Which virtual table will be pure virtual function located? In the base class or derived class?
For example, what does the virtual table look like in each class?
class Base {
virtual void f() =0;
virtual void g();
}
class Derived: public Base{
virtual void f();
virtual void g();
}
g++ -fdump-class-hierarchy layout.cpp produces a file layout.cpp.class. The content of layout.cpp.class will show the following:
Vtable for Base
Base::_ZTV4Base: 4u entries
0 (int (*)(...))0
8 (int (*)(...))(& _ZTI4Base)
16 __cxa_pure_virtual
24 Base::g
Class Base
size=8 align=8
base size=8 base align=8
Base (0x7ff893479af0) 0 nearly-empty
vptr=((& Base::_ZTV4Base) + 16u)
Vtable for Derived
Derived::_ZTV7Derived: 4u entries
0 (int (*)(...))0
8 (int (*)(...))(& _ZTI7Derived)
16 Derived::f
24 Derived::g
Class Derived
size=8 align=8
base size=8 base align=8
Derived (0x7ff893479d90) 0 nearly-empty
vptr=((& Derived::_ZTV7Derived) + 16u)
Base (0x7ff893479e00) 0 nearly-empty
primary-for Derived (0x7ff893479d90)
Removing the 'pureness' of f changes the fifth line to:
16 Base::f
Each class has its own vtable. The entry for f in Base will be NULL, and the entry in Derived will be a pointer to the code for the implemented method.

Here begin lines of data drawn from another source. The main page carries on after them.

yttrium nickel borocarbide (#139), +2% (001) biaxial strain, out-of-plane dimension fixed by DFT (r2SCAN) → average DOS within approximately ±0.2 eV of the Fermi level 0.479 states/eV per atom
NaNiSnO4 (Pmc21) by DFT (r2SCAN) → net spin moment 0.14 μB per atom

When the F–Ti pair in polar HfO$_{2}$ with F on a 3-fold site for Δμ(O) = −4.5 eV is calculated with HSE06 hybrid DFT (remark: Fermi level 2 eV below the conduction edge), the formation energy is -1.45 eV.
{"formula": "TlLuMg3S5", "sg": "P2_1/m, no. 11", "xc": "r2SCAN+rVV10", "E_f [eV atom⁻¹]": -1.66}
{"formula": "In2Al5P7", "sg": "P3, no. 143", "xc": "r2SCAN", "E_f [eV atom⁻¹]": -0.63}
{"formula": "CrS", "sg": "C2/c, no. 15", "experiment": "formation enthalpy = -155.6 kJ/mol (monoclinic, 298 K)", "xc": "r2SCAN", "E_f [eV atom⁻¹]": -0.89}
{"formula": "Li4GeO4", "sg": "P-42_1c, no. 114", "xc": "r2SCAN", "E_f [eV atom⁻¹]": -2.07}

The vtable entry will be in the base class.
Why? Because you can have a base pointer type that holds a derived type object's address and still call the method on the base type's pointer variable.
Pure virtual simply tells the compiler that the derived types must provide their own implementation, and they cannot rely on the base class' implementation (if one is even specified in the base class)
In both actually. The base class vtable will have a slot for the pure virtual function pointing to something like pure_virtual_function_called() stub that would probably abort the program, while the derived class vtable will have a pointer to the actual implementation.